Great Lakes: US Cargoes Surge on Milder Weather
With the vast ice fields of December 2013 a distant but still troubling memory, U.S.-flag cargo movement on the Great Lakes this past December rebounded significantly. Shipments totaled 9.6 million tons, an increase of nearly 35 percent compared to a year ago. Every commodity – iron ore, coal, limestone, cement, salt, sand and grain, registered increases ranging from 10 to 209 percent.
“The increases recorded this past December dramatically illustrate just how badly the early onset of ice in December 2013 slowed Great Lakes shipping,” said James H.I. Weakley, President of Lake Carriers’ Association. “This is why we have begun our effort to build another heavy icebreaker to partner with the U.S. Coast Guard’s MACKINAW. It would be foolhardy to imagine we won’t face daunting ice fields again. In fact, shipping has slowed considerably in January as a result of thick ice in Whitefish Bay, the upper St. Marys River, and more recently, the St. Clair River.”

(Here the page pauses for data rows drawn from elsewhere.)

# Predictions of a model fitted to DFT for possibly hypothetical materials (not first-principles results)

a-Y2O3-Ta2O5-SiO2 (molar ratio 38.4:21.6:40) / ML-r2SCAN with HSE06's shift (remark: a learned potential made the glass; this method failed a lab check) / predicted Tauc gap energy ET: 5.23 eV
amorphous Ge30As20Se50 / ML-r2SCAN with HSE06's shift (remark: a learned potential made the glass; this method failed a lab check) / predicted Tauc gap energy ET: 1.24 eV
FeRuPd2 [I4/mmm] | ML-DFT-r2SCAN | total density of states (TDOS) at EF 0.72 per eV per atom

# Machine-learning estimates (not calculations)

Within ML-r2SCAN+rVV10 with HSE06 band edges, hexagonal Sc2O2S(0001)/tetragonal SnF4(001) is found to have a valence band offset (Sc2O2S relative to SnF4) of 5.22 eV.
Within ML-LDA, trigonal HfNb3C4 (space group P-3m1) is found to have a compression modulus of 312 GPa.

Q: What does ML-DFT-r2SCAN give for Bi2Hf2SnGeSiO13 (P3)?
A: The clamped-ion dielectric permittivity ε(∞) is 4.58.

Q: What does ML-DFT-r2SCAN give for MgF2·2H2O (C2/m)?
A: The ion-clamped dielectric constant (r²SCAN) is 2.02.

Task: estimate the ML-r²SCAN+U+rVV10 and HSE06 result for UFrF6 (R-3, rhombohedral).
Answer: clamped-ion dielectric permittivity ε(∞) 2.23

Task: estimate the ML-DFT-r2SCAN result for FeK4Te3 (Cc, monoclinic).
Answer: ion-clamped dielectric constant (r²SCAN) 4.28

Task: estimate the ML-DFT-HSE06 result for CaY2O7B2 (R32, rhombohedral).
Answer: clamped-ion dielectric permittivity ε(∞) 2.90

Q: What does ML-DFT-r2SCAN give for Bi2O6W (Ccce, orthorhombic)?
A: The clamped-ion dielectric permittivity ε(∞) is 6.14.

Q: What does ML-r²SCAN and r²SCAN+rVV10 give for Bi2GeTe4 (R-3m, rhombohedral)?
A: The clamped-ion dielectric permittivity ε(∞) is 29.6.

Task: estimate the ML-DFT-r2SCAN result for Mo3Ag2Zn2La6O22 (C2/m, monoclinic).
Answer: clamped-ion dielectric permittivity ε(∞) 6.28

Q: What does ML-DFT-HSE06 give for ZnCa3O4 (P4/mmm, tetragonal)?
A: The clamped-ion dielectric permittivity ε(∞) is 3.67.

Task: estimate the ML-r²SCAN and r²SCAN+rVV10 result for Ba2GeSe4 (P21/m).
Answer: clamped-ion dielectric permittivity ε(∞) 5.51

Q: What does ML-DFT-r2SCAN give for PaCu2RbS4 (Cmcm, orthorhombic)?
A: The ion-clamped dielectric constant (r²SCAN) is 6.79.

Task: estimate the ML-DFT-r2SCAN result for NbInF8 (P-1, triclinic).
Answer: ion-clamped dielectric constant (r²SCAN) 2.33

Q: What does ML-DFT-r2SCAN give for YSbO4 (P2_1/c, monoclinic)?
A: The clamped-ion dielectric permittivity ε(∞) is 3.95.

Task: estimate the ML-DFT-HSE06 result for Mg2B2S5 (P-1, triclinic).
Answer: clamped-ion dielectric permittivity ε(∞) 4.34

Q: What does ML-DFT-HSE06 give for Lu2SrO4 (Fd-3m, cubic)?
A: The clamped-ion dielectric permittivity ε(∞) is 3.41.

Task: estimate the ML-DFT-HSE06 result for ScSbS3 (P2_1/m, monoclinic).
Answer: clamped-ion dielectric permittivity ε(∞) 7.76

Task: estimate the ML-DFT-HSE06 result for Ni2Ti9Mg4O24 (C2/c, monoclinic).
Answer: clamped-ion dielectric permittivity ε(∞) 4.49

Task: estimate the ML-DFT-r2SCAN result for ThGe2Se6 (P2_1/c, monoclinic).
Answer: clamped-ion dielectric permittivity ε(∞) 7.31

Q: What does ML-DFT-r2SCAN give for Ga4CaSr3B4O16 (P-1, triclinic)?
A: The clamped-ion dielectric permittivity ε(∞) is 2.93.

Task: estimate the ML-HSEsol result for Sc3GaS6 (Cmc21).
Answer: clamped-ion dielectric permittivity ε(∞) 6.84

Q: What does ML-DFT-r2SCAN give for GaSeS (P2_1/c, monoclinic)?
A: The clamped-ion dielectric permittivity ε(∞) is 6.27.

Q: What does ML-DFT-HSE06 give for TiSrO3 (Pnma, orthorhombic)?
A: The clamped-ion dielectric permittivity ε(∞) is 5.05.

Q: What does ML-DFT-HSE06 give for CoZnF5 (P2_1/c, monoclinic)?
A: The clamped-ion dielectric permittivity ε(∞) is 2.57.

Task: estimate the ML-DFT-HSE06 result for PdZrCl6 (R-3).
Answer: clamped-ion dielectric permittivity ε(∞) 3.88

Output of a DFT surrogate (not simulated directly).

LaZr2Te4 [C2/m] by ML-PBEsol -> bulk resistivity at room temperature 125 μΩ cm
Ni3Ge [Pmmn] by ML-r2SCAN -> bulk resistivity at room temperature 10.6 μΩ cm
Sc2Ti6Cu3Ag [P2/c] by ML-r2SCAN -> bulk resistivity at room temperature 111 μΩ cm
Y3Mg3CuAu2 [P-62m] by ML-r2SCAN -> bulk resistivity at room temperature 38.5 μΩ cm
YNi3B2 [P6/mmm] by ML-PBEsol -> bulk resistivity at room temperature 27.1 μΩ cm
Ca4AgH4 [I4/m] by ML-r2SCAN -> bulk resistivity at room temperature 28.6 μΩ cm
Zn8Si16Pt49Rh7 [Aea2] by ML-PBEsol -> bulk resistivity at room temperature 38.2 μΩ cm
Ni2HfGa [P63/mmc] by ML-r2SCAN -> bulk resistivity at room temperature 25.3 μΩ cm
Sc2RuGa8 [P4/mmm] by ML-PBEsol -> bulk resistivity at room temperature 19.9 μΩ cm
InMoN2 [C2/m] by ML-r2SCAN -> bulk resistivity at room temperature 56 μΩ cm
Y2In4Ga3Te3 [P-43m] by ML-r2SCAN -> bulk resistivity at room temperature 63 μΩ cm
Pd5BiP [P4/mmm] by ML-r2SCAN -> bulk resistivity at room temperature 28.5 μΩ cm
LaGaBi2 [P4/mmm] by ML-r2SCAN -> bulk resistivity at room temperature 37.3 μΩ cm
Zr3Ga6Si2C3 [P3m1] by ML-r2SCAN -> bulk resistivity at room temperature 22.4 μΩ cm
Zr2Sc15TiSi18 [P42/nmc] by ML-r2SCAN -> bulk resistivity at room temperature 64 μΩ cm
Sc3Ga2SiNi12 [P-3m1] by ML-r2SCAN -> bulk resistivity at room temperature 31.3 μΩ cm
Ta4ReO4 [I4/m] by ML-r2SCAN -> bulk resistivity at room temperature 55 μΩ cm
Ta4Mn3Ru [Pmmm] by ML-r2SCAN -> bulk resistivity at room temperature 12.0 μΩ cm
MgCu6Pd5 [P-3m1] by ML-r2SCAN -> bulk resistivity at room temperature 3.31 μΩ cm
MnGd7N8 [Fm-3m] by ML-r2SCAN -> bulk resistivity at room temperature 63 μΩ cm
Zr3O2 [Amm2] by ML-PBEsol -> bulk resistivity at room temperature 58 μΩ cm
BaCuAu [P63/mmc] by ML-r2SCAN -> bulk resistivity at room temperature 18.1 μΩ cm
TaPt7 [P-3] by ML-r2SCAN -> bulk resistivity at room temperature 35.2 μΩ cm
CaMg8V14Ag7 [I4/mmm] by ML-r2SCAN -> bulk resistivity at room temperature 49 μΩ cm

# Values estimated by a neural network for possibly hypothetical materials

Within ML-HSE06+SOC, the GaAs1−xSbx (x = 0.6875)/In0.9375Al0.0625As0.75P0.25 heterojunction on AlP0.375Sb0.625(001) is found to have an estimated energy gap of the first layer of 0.63 eV.
VHf15O32 in P1 was studied in ML-r2SCAN+U and HSE06, where its largest ωLO among the polar modes equals 817 cm⁻¹.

## VTe$_2$ contact to single-layer GaSe
ML-r2SCAN+rVV10 with HSE06 band edges results
remark: this method failed a lab check
electron Schottky barrier: 1.4 eV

Formula, Space group, Case, Functional, Remark, Result
TiO1.22Zr0.52 on a 4H-SiC substrate, -, -, ML-r2SCAN with hybrid band edges, a learned potential made the glass; this method failed a lab check, electron barrier -0.28 eV
CuAgF5, C2/c, -, ML-r²SCAN, -, mean electron mass 1.36 m_e
Mg2YInO5, P21/c, "(001) surface, from the bulk band edges", ML-HSE06, -, ionization energy 6.82 eV
MgBeTe2, I-42d, "neutral Be vacancy, Be-rich", ML-r2SCAN+rVV10, -, defect formation energy 2.72 eV
Sr2TiGeO6, Fm-3m, In interstitial defect, "an ML model of the study of a defect (r2SCAN, against HSE06's band edges)", further charges may be stable, "defect's formation energy in mid-gap, under the growth that favours it 5.82 eV"
Ta3TlV3GaN4, P63/mmc, -, ML-HSE06, -, estimated band gap 0.00 eV
Ag(001) on B2O3(01−11) (trigonal boria structure), -, -, ML-r2SCAN+rVV10 with HSE06 band edges, -, electron barrier 2.72 eV
K5TaO5, C2/m, "(100) surface, from the bulk band edges", ML-r²SCAN, -, ionization energy 2.20 eV
Al, Fm-3m, dilute Ta solute, ML-r²SCAN, -, heat of solution from its element -0.74 eV
RbYP4O12, P21/c, -, ML-r²SCAN, -, shear modulus 30.9 GPa
HfTaMoO6, P63, evaluated at temperature T = 300 K, ML-r2SCAN+U, -, isotopically pure lattice thermal conductivity 10.5 W/(m K)
MgSiO3 on a Ge substrate, -, -, ML-r2SCAN with hybrid band edges, a learned potential made the glass; this method failed a lab check, electron barrier 3.57 eV
Cu(111)/La2SiO5(−101) (X1 oxyorthosilicate structure) stack, -, -, ML-r2SCAN+rVV10 with HSE06 band edges, -, electron barrier 2.84 eV
Hg0.75Mg0.25Se0.375Te0.625/Si0.6875Ge0.1875Sn0.125 on Ge(001), -, -, ML-HSE06 + SOC, this method failed a lab check, electron barrier from the first layer into the second 0.42 eV
Zn4Cu3Ag, P4/mmm, -, ML-r²SCAN, -, bulk modulus 124 GPa
MgIn2C, Amm2, (100) surface, ML-r²SCAN, -, surface energy 0.46 J/m2
Ag3In on InGaAs2(001), -, -, ML-r²SCAN, -, interface energy 0.64 J/m²
BaGe2O2N2, Pbcn, (112) surface, ML-r²SCAN, -, surface energy 1.03 J/m2
a-Si0.6Y0.24Na0.09B0.07O1.71, -, -, ML-r2SCAN+rVV10, a learned potential made the glass, formation energy -3.13 eV/atom
Zn5GeSb, P4/mmm, (101) surface, ML-r2SCAN+rVV10, -, work function 4.30 eV
Fe3Co24PSe32, R-3, -, ML-r²SCAN, -, estimated band gap 0.00 eV
GaAs1−xSbx (x = 0.0625)/AlAs1−xPx (x = 0.25) on InP(001), -, -, ML-HSE06 + SOC, this method failed a lab check, hole barrier from the first layer into the second 0.67 eV
K4Mo2O7(O2), Cm, -, ML-r2SCAN+rVV10, -, estimated band gap 3.24 eV
Ni3ZnCoO6, Cc, -, ML-r2SCAN+U, -, energy of formation -1.22 eV/atom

Estimates from a network trained on simulations for materials that may not exist (not calculations).

| formula | symmetry | system | theory | remark | result |
|---|---|---|---|---|---|
| Sr2Ge2Si | Fmmm | - | ML-r2SCAN | - | single-crystal elastic constant C11 94 GPa |
| Sr3ZnTa2O9 | P-3m1 | at 300 K | ML-r2SCAN | - | median heat-carrier lifetime 1.49 ps |
| Ta6Fe2As9Ir14Se6 | Cmmm | - | ML-r2SCAN | - | density of states at the Fermi level 0.310 per eV per atom |
| V2ZrSrO8 | P2/m | - | ML-r2SCAN shifted to the HSE06 gap | - | index of refraction for c-polarized light (589 nm) 2.05 |
| C12H8CoCuN8O4 | C2/c | - | ML-r2SCAN+rVV10 | - | ΔE to next VB (same spin) 0.006 eV |
| SrMnAs2O8 | C2/m | - | ML-r2SCAN+U shifted to the HSE06 gap | - | direct-transition absorption onset at α = 1 × 10⁴ cm⁻¹ 3.77 eV |
| Pd6Sr3Si4P2 | Immm | - | ML-r2SCAN | - | bulk resistivity × electron mean free path 20.1 ×10⁻¹⁶ Ω m² |
| Ru(0001) in contact with molybdenum disilicide-structured WSi2(101) | - | - | ML-r2SCAN+rVV10 | this method failed a lab check | Young–Dupré contact angle 65 degrees |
Pt(001) deposited on BaF₂(110) (fluorite type) by ML-r²SCAN+rVV10 with HSE06 band edges => n-type Schottky barrier 4.8 eV
orthorhombic Cd₂TiO₄ [Pnma], titanium vacancy diffusion, ion charge: 3, path: the easiest by ML-r²SCAN on a learned potential's paths => barrier height for migration 1.7 eV
NaCa2ClO6 [P21/c] by ML-r²SCAN (remark: without LO-TO splitting) => ω_max(Γ) 852 cm^-1
interface between Rh₂Si and GaN(0001̄) by ML-r²SCAN => specific interfacial energy 1.8 J/m^2
orthorhombic Y₂TiO₅ [Pnma], interstitial hydrogen atom by an ML model of the study of a defect (r²SCAN, against HSE06's band edges) (remark: further charges may be stable) => mid-gap defect formation energy in the most favourable chemical-potential limit 0.6 eV
cubic RbTaN₂ [Fd3̄m] by ML-r²SCAN => K0 103 GPa
junction between InAs₁₋ₓPₓ (x = 0.875) and InₓAl₁₋ₓAs (x = 0.3125), pseudomorphic on In₀.₈₁₂₅Al₀.₁₈₇₅As(001) by ML-HSE06+SOC (remark: this method failed a lab check) => valence band discontinuity ΔEv (positive if higher in InAs₀.₁₂₅P₀.₈₇₅) -0.1 eV
amorphous tin gallium aluminum zinc oxide (Sn₀.₃₈Ga₀.₃₅Al₀.₂Zn₀.₀₇O₁.₆₅₅) by ML-r²SCAN+rVV10 (remark: a learned potential made the glass) => density ρ 5.6 g/cm3
Ti2Pd on CdTe(001) by ML-r²SCAN with HSE06 band edges (remark: this method failed a lab check) => n-type Schottky barrier 0.3 eV
interface between MgPd and SiGe(110) by ML-r²SCAN => specific interfacial energy 0.6 J/m^2
monoclinic NiZr₂O₅ [P2₁/c] by ML-r²SCAN+U => formation energy -3.1 eV per atom
cubic silver perrhenate [P2₁3] by ML-PBE0 (remark: without LO-TO splitting) => ω_max(Γ) 1038 cm^-1
Pd5In3 on AlGaN2(000-1) by ML-r²SCAN => specific interfacial energy 2.1 J/m^2
La3AgZn3 [Imm2] by ML-r²SCAN => estimated bandgap 0.0 eV
tetragonal GaSnO₂F [P4mm] by ML-r²SCAN => modulus of elasticity in shear 35 GPa
In0.125Ga0.875As/In0.3125Al0.6875As0.875P0.125 on GaAs(001) by ML-HSE06+SOC (remark: this method failed a lab check) => valence band discontinuity ΔEv (positive if higher in In₀.₁₂₅Ga₀.₈₇₅As) 0.4 eV
In0.3125Al0.6875P/Zn0.4375Cd0.5625S on GaAs(110) by ML-HSE06+SOC (remark: this method failed a lab check) => conduction band discontinuity ΔEc (positive if higher in Zn₀.₄₃₇₅Cd₀.₅₆₂₅S) -0.5 eV
amorphous aluminum silicon tantalum yttrium oxide (Al₀.₄Si₀.₃₉Ta₀.₁₁Y₀.₁O₁.₈₀₅) by ML-HSE06 (remark: a learned potential made the glass) => estimated energy gap including band tails 5.3 eV
rhombohedral PtTe(0001) on cubic TiN(100) by ML-r²SCAN+rVV10 (remark: this method failed a lab check) => work of separation per unit area 0.9 J/m^2
rhombohedral AgCoSe₂ [R3m] by ML-HSE06 => estimated bandgap 0.7 eV
monoclinic Ga₂SnO₃ (010) surface [C2/m] by ML-r²SCAN+rVV10 => work function 4.2 eV
rhombohedral GeSeS [R3̄c] by ML-r²SCAN+rVV10 => K0 22 GPa
junction between ZnₓMg₁₋ₓS (x = 0.1875) and Zn₀.₅₆₂₅Cd₀.₂₅Mg₀.₁₈₇₅Se, pseudomorphic on GaAs(001) by ML-HSE06+SOC (remark: this method failed a lab check) => valence band discontinuity ΔEv (positive if higher in Zn₀.₁₈₇₅Mg₀.₈₁₂₅S) -1.3 eV
a-HfO₂/Ta₃Au interface by ML-r²SCAN (remark: a learned potential made the glass) => unrelaxed work of adhesion 2.6 J/m^2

For the year, U.S.-flag lakers carried 90.1 million tons of cargo, an increase of 1.1 percent over 2013. Iron ore cargos increased 4 percent to 46.5 million tons. Coal loadings dipped 2.6 percent and limestone shipments slipped 3 percent. Cement cargos rose by 3.7 percent. Salt’s 39-percent surge reflects that many communities exhausted their supplies battling the winter of 2013/2014. Sand cargos were essentially unchanged from 2013, but grain cargos decreased by 42 percent.
Weakley noted two factors helped the fleet carry slightly more cargo than in 2013: Higher water levels and the activation of three ships not scheduled to operate in 2014. Still, Weakley cautioned that neither option is guaranteed going forward. “Water levels fluctuate. The next decline could start sooner than anyone expects. And there are no more idle vessels that can be put into service quickly. The vessels that did not sail in 2014 require varying amounts of work before being commissioned. The best guarantee that the delays of December 2013 remain a painful memory is twinning the MACKINAW and assigning another 140-foot-long icebreaking tug to the Lakes. We also urge Canada to reassess its icebreaking resources stationed on the Lakes.”